Japanese justice has decided the punishment for the man who killed former Prime Minister Shinzo Abe


The bizarre reason why the former Japanese prime minister, Shinzo Abe, was assassinated, Photo: fanatik.ro
A Japanese court on Wednesday sentenced the man who killed Prime Minister Shinzo Abe in 2022 to life in prison, public broadcaster NHK reported, three and a half years after the incident shocked the nation.
Tetsuya Yamagami was arrested on the spot in July 2022 after fatally shooting Abe with a homemade weapon while he was giving an election speech in the western city of Nara. Abe, the longest-serving prime minister in the country's history, was 67 years old, France Presse notes.

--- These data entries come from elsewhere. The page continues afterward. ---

DFT results

PBE+U run on Na2CoFeF7 (space group Imma, orthorhombic) finished: lattice parameter a = 7.335 Å, cell length b = 10.47 Å, length of lattice vector c = 7.627 Å
GGA-PBEsol run on Na2Li2OS (space group R-3m, rhombohedral) finished: average volume per atom = 16.0 A^3/atom
GGA-PBEsol run on MnFeNi2 (space group Pmmm, orthorhombic), (001) plane strained biaxially by +2% finished: distance from Mn to its farthest first-shell neighbor = 2.532 Å, perpendicular strain ε_⊥ along the (001) normal = -1.071 %
r²SCAN run on cubic perovskite KPbBr3 (space group Pm-3m, cubic) finished: average volume per atom = 41.5 A^3/atom
HSE run on high quartz (SiO2) finished: calculated E_gap = 7.51 eV; vs measured: SiO2 (quartz, P3121): band gap 9.0 eV (approximate)
LAK run on Pd8In3Bi (space group P-6m2) finished: calculated E_gap = 0.00 eV
MACE-MPA-0 (machine-learned potential) run on TaSi2CGe2 (space group P3m1, trigonal), (0001) plane strained biaxially by -1.5% finished: average volume per atom = 17.4 A^3/atom
GGA-PBE run on MnFeCoNi (space group Pmmm), on the lattice of MnFePtNi finished: D(E) averaged from about 0.2 eV below to about 0.2 eV above E_F = 1.207 states/eV per atom, DOS spin polarization near E_F = -55.72 %, maximum local spin moment = 3.290 μB
GGA-PBEsol run on Hf2HF (space group P-4m2, tetragonal), pressurized to 6 GPa finished: average volume per atom = 13.1 A^3/atom
GGA-PBEsol run on Pb3Ti2SnO9 (space group Pm, monoclinic), (001) plane strained biaxially by +1.5% (remark: doubtful) finished: effective mass of electrons = 3.73 mₑ
GGA-PBEsol run on ScCuSTe (space group Pmm2, orthorhombic), -2% uniaxial deformation along [001] (remark: without LO-TO splitting) finished: top zone-centre optical mode = 395 cm-1
PBE+D3(BJ) run on Se (space group P3121, trigonal), (0001) plane strained biaxially by +2.4% finished: lowest optical phonon frequency at Γ (imaginary shown as negative) = 121.4 cm-1
GGA-PBEsol run on ZnC2Se2 (space group Pc, monoclinic), pressurized to 6 GPa finished: average volume per atom = 13.9 A^3/atom
GGA-PBE run on Ag4In2SnSb (space group Pmm2), at 4.5 GPa finished: distance from Sn to its farthest first-shell neighbor = 3.231 Å, volume change = -6.742 %
LDA run on Sn4C3Ge (space group P-43m, cubic) (remark: without LO-TO splitting) finished: top zone-centre optical mode = 539 cm-1
LDA run on BaSrCoNiO5 (space group Pmmm, orthorhombic), pressurized to 4 GPa finished: average volume per atom = 11.8 A^3/atom
GGA-PBE run on Nb5N6 (space group P63/mcm, hexagonal), (10-10) plane strained biaxially by -1.6% finished: average volume per atom = 10.9 A^3/atom; vs measured: unstrained Nb5N6 (P63/mcm): volume 11.02 Å³/atom (diffraction)
PET-OMat-S (machine-learned potential) run on BaZn2Sn2 (space group P4/nmm), +2% biaxial strain in the (001) plane, other dimensions held finished: elastic strain energy = 5.712 meV atom⁻¹, half-trace of the in-plane stress tensor (compression negative) = 1.674 GPa
vdW-DF2 run on SnO2, 2D sheet, uniaxial strain of -1% in the sheet plane, transverse to the shortest primitive vector finished: CBM depth below vacuum = 6.76 eV
GGA-PBE run on MnRuPtGa (space group F-43m, cubic) finished: formation energy per atom = -0.36 eV per atom
GGA-PBE run on HfTi3S4O4 (space group Cmmm) finished: formation energy per atom = -2.05 eV per atom
PET-OMat-S (machine-learned potential) run on RuSi2 (space group Fm-3m) finished: average volume per atom = 15.3 A^3/atom
EAM (force field) run on AgAl3 (space group C2/m, monoclinic) finished: average volume per atom = 16.6 A^3/atom
PBE+D3(BJ) run on Pt4S3Se3Te2 (space group P3m1, trigonal) finished: formation energy per atom = 0.03 eV per atom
{"compound": "Ga3AlN3Sb", "space_group": "R3m", "method": "DFT-PBEsol", "remark": "without LO-TO splitting", "highest-frequency Γ mode without LO–TO splitting [cm^-1]": 515}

Q: What does HSE06 give for monoclinic TiRh2S4 [C2/m]?
A: The calculated band gap is 0.5 eV.

Task: estimate the r2SCAN+U result for monoclinic Mn3Cu2O8 [C2].
Answer: calculated band gap 1.5 eV

Task: estimate the HSE06 result for trigonal SrBa3Te2O9 [P-3m1].
Answer: calculated band gap 0.0 eV

Q: What does HSE06 give for monoclinic Co5Cu3Sr7BaO24 [Cm]?
A: The calculated band gap is 0.0 eV.

Task: estimate the HSE06 result for rhombohedral PtTl2Te3O12 [R-3m].
Answer: calculated band gap 3.0 eV

Task: estimate the HSE06 result for orthorhombic Np2RhKS4 [Cmcm].
Answer: calculated band gap 0.0 eV

Q: What does r²SCAN give for MnIrGe2 [C2/m]?
A: The calculated band gap is 0.0 eV.

Task: estimate the HSE06 result for monoclinic Co4YBaO7 [Cc].
Answer: calculated band gap 1.9 eV

Q: What does HSE06 give for pyrochlore Rh2Lu2O7?
A: The calculated band gap is 0.8 eV.

Q: What does r²SCAN give for SrPd3Al2 [P6/mmm]?
A: The calculated band gap is 0.0 eV.

Task: estimate the r²SCAN result for BaCu2(AsO4)2 [P-1].
Answer: calculated band gap 1.8 eV

Q: What does HSE06 give for Rb3SbS3 [P213]?
A: The calculated band gap is 3.6 eV.

Task: estimate the HSE06 result for monoclinic Pu2PaRb2Se6 [C2/m].
Answer: calculated band gap 2.2 eV

Q: What does HSE06 give for monoclinic Fe2CuRbCl8 [C2/m]?
A: The calculated band gap is 1.8 eV.

Task: estimate the HSE06 result for YCu3Se3 [R-3].
Answer: calculated band gap 2.0 eV
Experiment gives YCu3Se3 (trigonal, P-3) a band gap of 0.88 eV (thermal gap from conductivity).

Task: estimate the HSE06 result for ThNAt [P4/nmm].
Answer: calculated band gap 3.5 eV

Task: estimate the HSE06 result for PuIBr [C2/m].
Answer: calculated band gap 0.1 eV

Task: estimate the HSE06 result for orthorhombic CaBa3Si2 [Ibam].
Answer: calculated band gap 0.3 eV

Task: estimate the HSE06 result for triclinic Pd3NiK2F12 [P1].
Answer: calculated band gap 2.3 eV

Task: estimate the r²SCAN result for monoclinic SmLa3N4 [P2/c] (remark: 4f levels left out).
Answer: calculated band gap 0.4 eV

Task: estimate the HSE06 result for cubic GdHO [F-43m].
Answer: calculated band gap 4.7 eV

Q: What does HSE06 give for monoclinic CoCd2O4 [P21/c]?
A: The calculated band gap is 1.9 eV.

Task: estimate the r2SCAN+rVV10 result for monoclinic SnU2K2Te6 [C2/m].
Answer: calculated band gap 0.4 eV

Task: estimate the HSE06 result for monoclinic EuNaP2O7 [P21/c].
Answer: calculated band gap 2.9 eV

Q: What does HSE06 give for monoclinic CrAg2TlF8 [P2/m]?
A: The calculated band gap is 2.1 eV.

Task: estimate the HSE06 result for monoclinic WAlCa2O6 [P21/c].
Answer: calculated band gap 1.4 eV

Q: What does HSE06 give for triclinic HfTe4Cl6 [P-1]?
A: The calculated band gap is 1.4 eV.

Task: estimate the r²SCAN result for TiV14W [Cmmm].
Answer: calculated band gap 0.0 eV

Task: estimate the r²SCAN result for CaPd2Pt [R-3m].
Answer: calculated band gap 0.0 eV

Task: estimate the r²SCAN result for tetragonal AuPt2Y2 [P4/mbm].
Answer: calculated band gap 0.0 eV

Q: What does GW (G0W0 from r2SCAN) give for orthorhombic VMnLiO4 [Cmcm]?
A: The calculated band gap is 3.3 eV.

Q: What does HSE06 give for rhombohedral Mg3RbCs2H9 [R-3m]?
A: The calculated band gap is 3.8 eV.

A guilty verdict was all but certain after Yamagami admitted to killing Abe at his first hearing at the Nara District Court in October, and attention focused on the severity of the sentence.
Prosecutors last month asked for a life sentence, describing the act as “an extremely serious incident, unprecedented in post-war history”.
Although no longer Japan's leader at the time, Abe remained a powerful and influential force within the ruling Liberal Democratic Party. His absence left a vacuum in the party, which has since seen two leadership races and a rapid succession of prime ministers.
Abe himself served as prime minister for a total of 3,188 days over two separate terms, resigning in September 2020 due to ill health.
His protégé, Sanae Takaichi, now leads Japan and the LDP, but the party's power has waned considerably.
Abe's assassination also exposed the close connection between his party and the Unification Church, an organization considered by many to be a cult. An internal party investigation found more than a hundred lawmakers had ties to the organization, prompting many voters to turn away from the LDP, the party that governed Japan for most of the post-war period.
Yamagami told the court that he harbored a grudge against the Unification Church after his mother's generous donation to it caused financial hardship for their family, and that he took out his anger on Abe because the former prime minister had once sent a video message to an event organized by a church-affiliated group.
Founded in South Korea in 1954, the Unification Church is famous for its mass weddings and its Japanese followers are an important source of income.
Yamagami's lawyers argued that the problems caused to the family by the donation to the Unification Church should be taken into account and that the prison sentence should be limited to a maximum of 20 years.